Because the 225 Dine team loves all things sweets, we got an exclusive step-by-step tutorial on how Jackson makes and decorates a fresh strawberry cake with buttercream frosting. Here’s how:

Fresh strawberry cake with buttercream frosting

For the cake:

3 cups flour
2 cups sugar
2 teaspoons baking powder
¾ teaspoons salt
¾ cup canola oil
1 ½ cups strawberry puree
1 teaspoon vanilla extract
1 teaspoon lemon juice
4 eggs
Pink food coloring (for bold color)

For the buttercream:

1 stick of butter (at room temperature)
⅛ teaspoon salt
3 ½ cups powdered sugar
½ teaspoon vanilla extract  

For the strawberry filling:

3/4 cup of your favorite store-bought strawberry pastry filling (Jackson picked one up from Party Time)

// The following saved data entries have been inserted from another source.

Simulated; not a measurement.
{"formula": "YAl4Sn", "space_group": "F-43m", "property": "plasma frequency and Fermi velocity", "method": {"name": "r²SCAN", "program": "The DFT code and BoltzTraP2 26.3.1", "known_error": "In our tests on 28 metals, its plasma frequencies missed the measured ones by 13% in the median and were mostly too high, most of all in the magnets Fe and FeSn, at 1.7 and 2.6 times the measured."}, "notes": ["BoltzTraP2 interpolated the bands from 72 irreducible k-points. The sums over the Fermi surface are at 300 K, without spin–orbit coupling. The plasma frequency is Drude's, unscreened. All electrons are taken to have one mean free path λ, which isn't calculated. Correlations that make electrons heavier are left out."], "structure": {"cell": {"a": 7.81}, "sites": [["Y", "4a", 0, 0, 0], ["Al", "16e", 0.625, 0.625, 0.625], ["Sn", "4c", 0.25, 0.25, 0.25]], "relaxed_in": "r²SCAN", "starting_structure": "a calculated one from the Alexandria database"}, "values": {"plasma_frequency_eV": 5.83, "rms_fermi_velocity_1e5_m_per_s": 6.93, "resistivity_times_mean_free_path_1e-16_ohm_m2": 10.8}, "ground_state": {"method": "r²SCAN", "program": "dft", "energy_above_hull_meV_per_atom": 109, "magnetic_order": "none"}, "notes_on_the_results": {"notes": ["On their own k-mesh, these sums have 0.54 states per eV and atom at the Fermi level."]}, "run_times": {"this_property": ["r²SCAN single point with band energies, 3 runs (6 atoms, 7×7×7 k-mesh): from 5 s (bands at 72 k-points) to 19 s (bands at 320 k-points) on 4 vCPUs (AMD EPYC), summing to 32 s.", "BoltzTraP2, band interpolation and Boltzmann transport, 2 runs (6 atoms): 10 s (5 bands, 35 irreducible k-points) and 10 s (6 bands, 72 irreducible k-points) on 4 vCPUs (AMD EPYC).", "Together these used 3.5 vCPU-minutes."]}}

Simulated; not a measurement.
{"formula": "BaNi4As2", "space_group": "Cmmm", "property": "plasma frequency and Fermi velocity", "method": {"name": "r²SCAN", "program": "The DFT code and BoltzTraP2 26.3.1", "known_error": "In our tests on 28 metals, its plasma frequencies missed the measured ones by 13% in the median and were mostly too high, most of all in the magnets Fe and FeSn, at 1.7 and 2.6 times the measured."}, "notes": ["BoltzTraP2 interpolated the bands from 735 irreducible k-points. The sums over the Fermi surface are at 300 K, without spin–orbit coupling. The plasma frequency is Drude's, unscreened. All electrons are taken to have one mean free path λ, which isn't calculated. Correlations that make electrons heavier are left out.", "These are the figures of the magnetic order that is given, and can change much with that order."], "caution": "The crystal's structure or ground state is in some doubt; see the notes after the results.", "values": {"plasma_frequency_eV": 2.92, "rms_fermi_velocity_1e5_m_per_s": 2.64, "resistivity_times_mean_free_path_1e-16_ohm_m2": 17.2, "lowest_plasma_frequency_eV": 2.0, "highest_plasma_frequency_eV": 3.8, "resistivity_times_mean_free_path_along_best_axis_1e-16_ohm_m2": 10.5, "resistivity_times_mean_free_path_along_worst_axis_1e-16_ohm_m2": 39.8}, "structure": {"cell": {"a": 3.881, "b": 15.963, "c": 3.864}, "sites": [["Ba", "2a", 0, 0, 0], ["Ni", "4i", 0, 0.2988, 0], ["Ni", "4j", 0, 0.2008, 0.5], ["As", "4j", 0, 0.3768, 0.5]], "relaxed_in": "r²SCAN", "starting_structure": "a calculated one from the Alexandria database"}, "ground_state": {"method": "r²SCAN", "program": "dft", "energy_above_hull_meV_per_atom": 67, "magnetic_order": "antiferromagnetic", "kind_of_order_is_decided_in_this_method": false}, "notes_on_the_results": {"notes": ["The plasma frequency is 3.80 eV along a, 2.67 along c and 2.00 along b, with a root mean square of 2.92. On their own k-mesh, these sums have 0.80 states per eV and atom at the Fermi level.", "The resistivity times λ is 10.5 × 10⁻¹⁶ Ω m² along a, 18.6 along c and 39.8 along b, with a harmonic mean of 17.2.", "The remaining notes are on the crystal's structure and ground state.", "Another structure of this formula, one from Alexandria in space group R-3m, lies 9 meV per atom below the crystal.", "The magnetic order is undecided, since the lowest states are too close to rank with confidence. DFT often gives a metal weak moments that the real one lacks, so this one's may not be real."]}, "run_times": {"this_property": ["r²SCAN single point with band energies, 5 runs (7 atoms, 800 k-points, spin-polarised): from 30 s (bands at 290 k-points) to 71 s (bands at 735 k-points) on 16 vCPUs, summing to 3.6 min.", "BoltzTraP2, band interpolation and Boltzmann transport, 3 runs (7 atoms, 14 bands): from 5 s (116 irreducible k-points) to 8 s (735 irreducible k-points) on 4 vCPUs (AMD EPYC), summing to 19 s.", "Together these used 59 vCPU-minutes."]}}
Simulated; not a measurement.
{"formula": "Cu(NO3)2", "space_group": "Pmn2_1", "property": "vacancy", "of": {"defect": "Cu vacancy", "charge": 0}, "method": {"name": "r²SCAN supercell, relaxed in a fixed cell", "program": "dft", "known_error": "In 25 pure metals the vacancy's energy was 0.3 eV from the measured one on average and up to 1.1 eV off, and five vacancies other than O's in compounds with a gap were 0.2 to 1.1 eV too low; no alloy or metallic compound was checked, and of magnetic compounds only two oxides, whose O vacancies were 0.3 and 0.9 eV too high."}, "notes": ["Only the neutral defect was calculated, though in a crystal with a gap a charged one may cost less.", "The remaining notes are on the crystal's structure and ground state.", "r²SCAN can choose the wrong magnetic order, or give one to a crystal that really has none."], "caution": "Some of these results are doubtful; see the notes after them.", "values": {"formation_energy_with_its_atom_put_in_its_element_eV": null, "element_as": null, "change_of_net_moment_muB": null}, "structure": {"cell": {"a": 11.124, "b": 5.077, "c": 8.361}, "sites": [["Cu", "4b", 0.249, 0.2259, 0], ["N", "2a", 0, 0.2296, 0.0412], ["N", "2a", 0, 0.7812, 0.4735], ["N", "4b", 0.2105, 0.23, 0.67], ["O", "2a", 0, 0.0483, 0.9463], ["O", "2a", 0, 0.6658, 0.6002], ["O", "4b", 0.0962, 0.332, 0.0951], ["O", "4b", 0.096, 0.8489, 0.401], ["O", "4b", 0.2015, 0.3799, 0.7896], ["O", "4b", 0.2118, 0.3202, 0.5339], ["O", "4b", 0.2182, 0.9838, 0.6949]], "relaxed_in": "r²SCAN", "starting_structure": "a calculated one from the Materials Project"}, "ground_state": {"method": "r²SCAN", "program": "dft", "energy_above_hull_meV_per_atom": 0, "magnetic_order": "antiferromagnetic"}, "notes_on_the_results": {"notes": ["Those differ slightly, which adds to the error of any difference between the runs, and can by itself fail a check.", "Its energy isn't settled. It changes the moments of atoms over 5.0 Å away by up to 0.7 μB, so the supercell has left the crystal's magnetic state. In a supercell of 72 atoms that repeats every 9.8 Å, the calculation gave 3.44 eV for the vacancy, against fcc Cu (space group Fm-3m). The cell's net moment changed by 1.00 μB. A lone vacancy's energy in this crystal may be very different, so nothing here counts as a value. A learned potential (PET-OMat) gave DFT its first guess. Four further starting structures for DFT had a new bond between two of the vacancy's anions. Those gave no clearly lower form.", "The remaining notes are on the crystal's structure and ground state.", "Without a U, the gap in r²SCAN of a compound with moments on an open d shell can be several times too narrow."]}, "run_times": {"this_property": ["The learned potential PET-OMat, relaxations of a supercell with a vacancy (71 atoms, 1 defect position): 5.2 min on 16 vCPUs (AMD EPYC).", "r²SCAN relaxation in a fixed cell, 6 runs (8 k-points, spin-polarised): from 54 s (72 atoms, 7 steps) to 2.6 min (71 atoms, 12 steps) on 16 vCPUs (AMD EPYC), summing to 12 min.", "r²SCAN single point, 11 runs (spin-polarised): from 14 s (36 atoms, 16 k-points) to 73 s (71 atoms, 16 k-points) on 16 vCPUs (AMD EPYC), summing to 7.8 min.", "r²SCAN relaxation in a fixed cell (71 atoms, 8 k-points, spin-polarised, 16 steps): 21 min on 16 vCPUs (AMD EPYC).", "Together these used 12 vCPU-hours.", "Its runs, timed or not, include those on the perfect crystal, but not any shared ones behind its element's energy."]}}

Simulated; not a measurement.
{"formula": "Ba3Ga2NbO9", "space_group": "P-3m1", "property": "Bader charges", "method": {"name": "r²SCAN, with Bader's analysis of the density", "program": "our DFT code", "known_error": "In our tests on over 100 crystals, our DFT code's and VASP's mean charges of an element differed by 0.01 e in the median, and by about 0.3 e at most, in perchlorates, where our DFT code's match a calculation with all the electrons."}, "notes": ["Sites are numbered by element in the order of the structure's list, and are given only where an element's atoms differ by 0.05 e or more.", "A Bader charge is not an oxidation state: in a salt it's usually smaller, and in an alloy it also counts how the atoms share the space.", "Our own script averages the atoms' charges, and gives any maximum of the density on a bond between two like atoms of a non-metal or metalloid to those atoms.", "Electrons between the atoms, as in an electride, count as an atom's unless the density has a maximum there.", "The remaining notes are on the crystal's structure and ground state.", "r²SCAN can give a metal moments that are too large, or that the real one lacks, and can choose the wrong order."], "caution": "The crystal's structure or ground state is in some doubt; see the notes after the results.", "values": {"mean_charges_e": {"Ba": 1.58, "Ga": 1.99, "Nb": 2.81, "O": -1.28}, "charges_of_unlike_sites_e": {"O1": -1.22, "O2": -1.32}, "mean_basin_volumes_Å3": {"Ba": 20.5, "Ga": 7.1, "Nb": 8.8, "O": 12.3}}, "structure": {"cell": {"a": 5.671, "c": 7.026}, "sites": [["Ba", "1a", 0, 0, 0], ["Ba", "2d", "1/3", "2/3", 0.3268], ["Ga", "2d", "1/3", "2/3", 0.8298], ["Nb", "1b", 0, 0, 0.5], ["O", "3e", 0.5, 0, 0], ["O", "6i", 0.1658, 0.8342, 0.6645]], "relaxed_in": "r²SCAN", "starting_structure": "a calculated one from the Alexandria database"}, "ground_state": {"method": "r²SCAN", "program": "our DFT code", "energy_above_hull_meV_per_atom": 68, "magnetic_order": "ferromagnetic", "kind_of_order_is_decided_in_this_method": false}, "notes_on_the_results": {"notes": ["The remaining notes are on the crystal's structure and ground state.", "The magnetic order is undecided, since the lowest states are too close to rank with confidence.", "The ground state's Fermi level lies about 0.3 eV below a gap of about 3.5 eV, with 1 hole between them for every 15 atoms. The crystal's carriers and moments are those of holes in its anions' p bands. A functional without exact exchange spreads such holes too far, and so can a hybrid on the same symmetric structure. A real crystal would probably trap them, on single anions or in bonds between two, and not be a magnetic metal."]}, "run_times": {"this_property": ["Our DFT code, r²SCAN single point with Bader charges (15 atoms, 486 k-points, spin-polarised): 14 s on 16 vCPUs (AMD EPYC)."]}}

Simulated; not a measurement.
{"formula": "SrCu", "space_group": "Pnma", "property": "orbital make-up of the electronic states", "method": {"name": "r²SCAN, with Löwdin's projections of the states", "program": "our DFT code", "known_error": "In our tests on 61 crystals, our DFT code and VASP agreed within 0.05 eV on a centre and 1 point on a share nine times in ten, but another choice of orbitals often changes a share by 10 to 60% of itself, and typically moves a centre by 0.1 eV, or by 0.3 for an early metal's d and 0.7 for a metal's p."}, "notes": ["Our DFT code projects the states on free atoms' orbitals, made orthogonal by Löwdin's method, and our own script averages over energy, so counts and shares are approximate.", "A shell's centre is the mean energy of the middle 80% of its filled states, over all its element's atoms, and its marks are the means around their 10% and 90% points. Its count includes its share of the bonds, so a formally empty shell has one too.", "Energies are from the Fermi level, and states are counted down to −12 eV. A shell may have gaps between its marks, so its centre is a mean and needn't be a level. Weight in a distant band can pull a mark far out, and the centre too.", "Densities of states are of both spins, and are converged to about 5%, except beside narrow peaks and in dips. Those at the Fermi level are averaged over about 0.1 eV, so beside a steep edge they take in its tail.", "The empty d shell of Sr is projected on for the shares, and not for the counts.", "The d shell of Sr is wide enough to take in part of the neighbours' states, so its weight at the Fermi level can be too high."], "caution": "Some of these results are doubtful; see the notes after them.", "values": {"filled_shells": {"Cu 3d": {"electrons_per_atom": 9.9, "centre_eV": -2.89, "lower_mark_eV": -3.4, "upper_mark_eV": -2.3}}, "states_at_the_fermi_level_per_eV_per_atom": 0.54, "mean_states_per_eV_per_atom_in_ranges_from_the_fermi_level": {"−1.5 to 0 eV": 0.4, "−0.3 to 0 eV": 0.5, "0 to 0.3 eV": 0.53, "0 to 1.5 eV": 0.95}, "shares_at_the_fermi_level_percent": {"Sr 4d": 55, "Cu 3d": 5, "the rest": 40}, "states_at_the_fermi_level_per_eV_per_atom_of_its_element": {"Sr 4d": 0.59, "Cu 3d": 0.056}}, "structure": {"cell": {"a": 8.268, "b": 4.383, "c": 6.241}, "sites": [["Sr", "4c", 0.1812, 0.25, 0.1306], ["Cu", "4c", 0.0257, 0.25, 0.587]], "relaxed_in": "r²SCAN", "starting_structure": "a calculated one from the Alexandria database"}, "ground_state": {"method": "r²SCAN", "program": "our DFT code", "energy_above_hull_meV_per_atom": 40, "magnetic_order": "none"}, "notes_on_the_results": {"notes": ["Within 1.5 eV of the Fermi level the density of states, per eV and atom and averaged over about 0.1 eV, is highest (1.37) at +1.35 eV. Within 1.5 eV of the Fermi level it is lowest (0.11) at −1.20 eV.", "The rest of the states lies in shells that aren't named, such as most elements' outer s, or in no orbital, as between the atoms. At the Fermi level it is so large that the named shells are a poor description. Most metals' empty p shells aren't projected on, so their neighbours' counts and shares take in part of that weight.", "The remaining notes are on the crystal's structure and ground state.", "The crystal lies 40 meV per atom above another structure of this formula, one from the Materials Project in space group P6_3/mmc."]}, "run_times": {"this_property": ["Our DFT code, r²SCAN single point with density of states, 2 runs (8 atoms, 240 k-points, 1,320-point k-mesh for the density of states): 29 to 36 s each on 16 vCPUs (Intel Xeon).", "Of these, the runs added for the analysis of the shells (methods run: r²SCAN) used 7.7 vCPU-minutes.", "Of these, the runs added for the analysis of the Fermi level (methods run: r²SCAN) used 9.6 vCPU-minutes.", "A calculation may also rest on runs that weren't added for it."]}}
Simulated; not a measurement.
{"formula": "MgFeSi4O10", "space_group": "P4/ncc", "property": "electric field gradients and quadrupole couplings", "method": {"name": "r²SCAN+U (U = 2.5 eV on Fe)", "program": "dft", "known_error": "In our tests on 74 crystals, none a known magnet or with a U, 83 quadrupole couplings lay typically 10% from the measured ones, but small ones can be far off, and in four salts with nearly degenerate d orbitals Fe's Mössbauer splittings were mostly 1.6 to 3 times too large."}, "notes": ["The gradients are for atoms at rest. Vzz is the tensor's principal value of largest size. A coupling is the size of eQVzz/h, for the isotope's tabulated quadrupole moment Q (Stone, IAEA, INDC(NDS)-0833, 2021). A site's number counts its element's sites in the structure's order.", "The gradients are those of the magnetic state, whose order, uneven filling of the orbitals or slight distortion can give a site a gradient or an asymmetry that the structure's symmetry forbids. Where it makes a site's atoms differ, the largest is given. An NQR line leaves out the hyperfine field of that order, which would split it.", "The remaining notes are on the crystal's structure and ground state.", "In our tests on oxides, the gap in r²SCAN with a U missed measured ones by 0.5 eV on average, and was about as often too wide as too narrow.", "r²SCAN+U can choose the wrong magnetic order, or give one to a crystal that really has none."], "caution": "The crystal's structure or ground state is in some doubt; see the notes after the results.", "values": {"sites": {"Mg": {"Vzz_1e21_V_per_m2": 0.64, "asymmetry": 0.0, "Vzz_axis": "along c", "isotope": "25Mg", "quadrupole_coupling_size_MHz": 3.06, "highest_NQR_line_MHz": 0.918}, "Fe": {"Vzz_1e21_V_per_m2": -1.82, "asymmetry": 0.0}, "Si": {"Vzz_1e21_V_per_m2": -2.72, "asymmetry": 0.3}, "O1": {"Vzz_1e21_V_per_m2": 9.69, "asymmetry": 0.11, "isotope": "17O", "quadrupole_coupling_size_MHz": 6.0, "highest_NQR_line_MHz": 1.8}, "O2": {"Vzz_1e21_V_per_m2": 8.86, "asymmetry": 0.24, "isotope": "17O", "quadrupole_coupling_size_MHz": 5.49, "highest_NQR_line_MHz": 1.63}, "O3": {"Vzz_1e21_V_per_m2": -5.56, "asymmetry": 0.68, "isotope": "17O", "quadrupole_coupling_size_MHz": 3.44, "highest_NQR_line_MHz": 0.96}}}, "structure": {"origin_choice": 2, "cell": {"a": 7.238, "c": 14.751}, "sites": [["Mg", "4b", 0.75, 0.25, 0], ["Fe", "4c", 0.25, 0.25, 0.0675], ["Si", "16g", 0.0107, 0.5895, 0.1446], ["O", "8f", 0.5591, 0.4409, 0.25], ["O", "16g", 0.0004, 0.1902, 0.8753], ["O", "16g", 0.0184, 0.6647, 0.4252]], "relaxed_in": "r²SCAN+U (U = 2.5 eV on Fe)", "starting_structure": "a calculated one from the Materials Project"}, "ground_state": {"method": "r²SCAN+U", "program": "dft", "energy_above_hull_meV_per_atom": 60, "magnetic_order": "ferromagnetic", "kind_of_order_is_decided_in_this_method": false}, "notes_on_the_results": {"notes": ["The remaining notes are on the crystal's structure and ground state.", "The magnetic order is undecided, since the lowest states are too close to rank with confidence.", "The electrons with a U may settle in several states, and this is the lowest that a search found in this cell."]}, "run_times": {"this_property": ["r²SCAN+U single point with electric field gradients (64 atoms, 75 k-points, spin-polarised): 85 s on 16 vCPUs (Intel Xeon)."]}}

The original recipe was shared on Everyday Made Fresh and can be found here.

How to make the cake

1. Heat the oven to 350 degrees. Spray two pans with Baker’s Joy non-stick spray.

2. Lightly mix the flour, sugar, baking powder and salt in a large mixing bowl. Be careful to not over mix the batter.

3. Add the oil, strawberry puree, vanilla extract and lemon juice to the dry ingredients. Mix until all the ingredients are combined.

4. Crack the eggs in a separate bowl. Beat until scrambled. Add the eggs and food coloring into the mixing bowl and stir lightly. Stir until the mixture is smooth.

5. Pour an even amount of cake batter into the pans.

6. Bake for 25-35 minutes or until a toothpick poked in the center of each cake comes out clean.

7. Remove the cakes from the oven and allow them to cool for about an hour before frosting

How to make the buttercream

1. In a large bowl, beat a stick of butter until it is fluffy.

2. Add the salt, powdered sugar and vanilla extract. Mix until all the ingredients are combined to create the buttercream texture.

How to decorate the cake:

1. Pour the buttercream into a piping bag.

2. Place a dollop of buttercream on the center of the cake board to hold the cake steady.

3. Remove the first cake from the pan and place it on the cake board.

4. Create a dam along the top of the cake with the buttercream to hold the filling. Line the edges of the cake with icing.

5. Fill the center of the cake with strawberry filling and spread it across the cake.

6. Apply the “crumb coat,” the first layer of icing that locks in the crumbs. Spread buttercream evenly all over the cake.

7. Place the cake in a freezer for an hour to let it cool before applying a second layer of buttercream

8. After the crumb coat has set and hardened, begin applying the final layer of buttercream. 

9. For clean edges, scrape the sides of the cake with a bench scraper to remove excess frosting.

10. Add a border to the cake with a 1M piping tip. Pipe the bottom of the cake with your design of choice.

11. Use extra buttercream for additional design flair. Top with strawberries.

Tips from the baker:

• The more you mix a cake, the more it leads to gluten formation and results in a tough, dry cake.

• If you’re afraid of over-mixing, mix with your hands.

• Crack eggs in a separate bowl to avoid getting shells in your cake batter.

• Tap pans filled with cake batter on the counter before putting in the oven to get rid of air pockets.

• Stack cake layers in the same direction for even appearance.

• Freezing a cake before decorating it locks in the the crumbs on the cake.

• Cakes with fruit take longer to bake, so you may have to leave those in the oven for longer than your average cake.